Optimum super-simple mixed covering arrays of type a 1 b k−1

Abstract

A mixed covering array (MCA) of type (v1, v2,..., vk), denoted by MCAλ (N; t, k, (v1, v2,..., vk)), is an N × k array with entries in the i-th column from a set Vi of vi symbols and has the property that each N × t sub-array covers all the t-tuples at least λ times, where 1 ≤ i ≤ k. An MCAλ(N; t, k, (v1, v2,..., vk)) is said to be super-simple, if each of its N × (t + 1) sub-arrays contains each (t + 1)-tuple at most once. Recently, it was proved by Tang, Yin and the author that an optimum super-simple MCA of type (a, b, b,..., b) is equivalent to a mixed detecting array (DTA) of type (a, b, b,..., b) with optimum size. Such DTAs can be used to generate test suites to identify and determine the interaction faults between the factors in a component-based system.
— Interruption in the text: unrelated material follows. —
Relaxed structures: MgGeO3

A uniaxial stress strained MgGeO3 along [010]. Positive strain is tensile. The atoms and the rest of the lattice relaxed, so that the only stress is the imposed one.

MgGeO3 (Cmcm), +0.75% uniaxial strain along [010], relaxed in r2SCAN:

In this paper, some combinatorial constructions of optimum super-simple MCAs of type (a, b, b,..., b) are provided. By employing these constructions, some optimum super-simple MCAs are then obtained. In particular, the spectrum across which optimum super-simple MCA2(2b2; 2, 4, (a, b, b, b))′s exist, is completely determined, where 2 ≤ a ≤ b.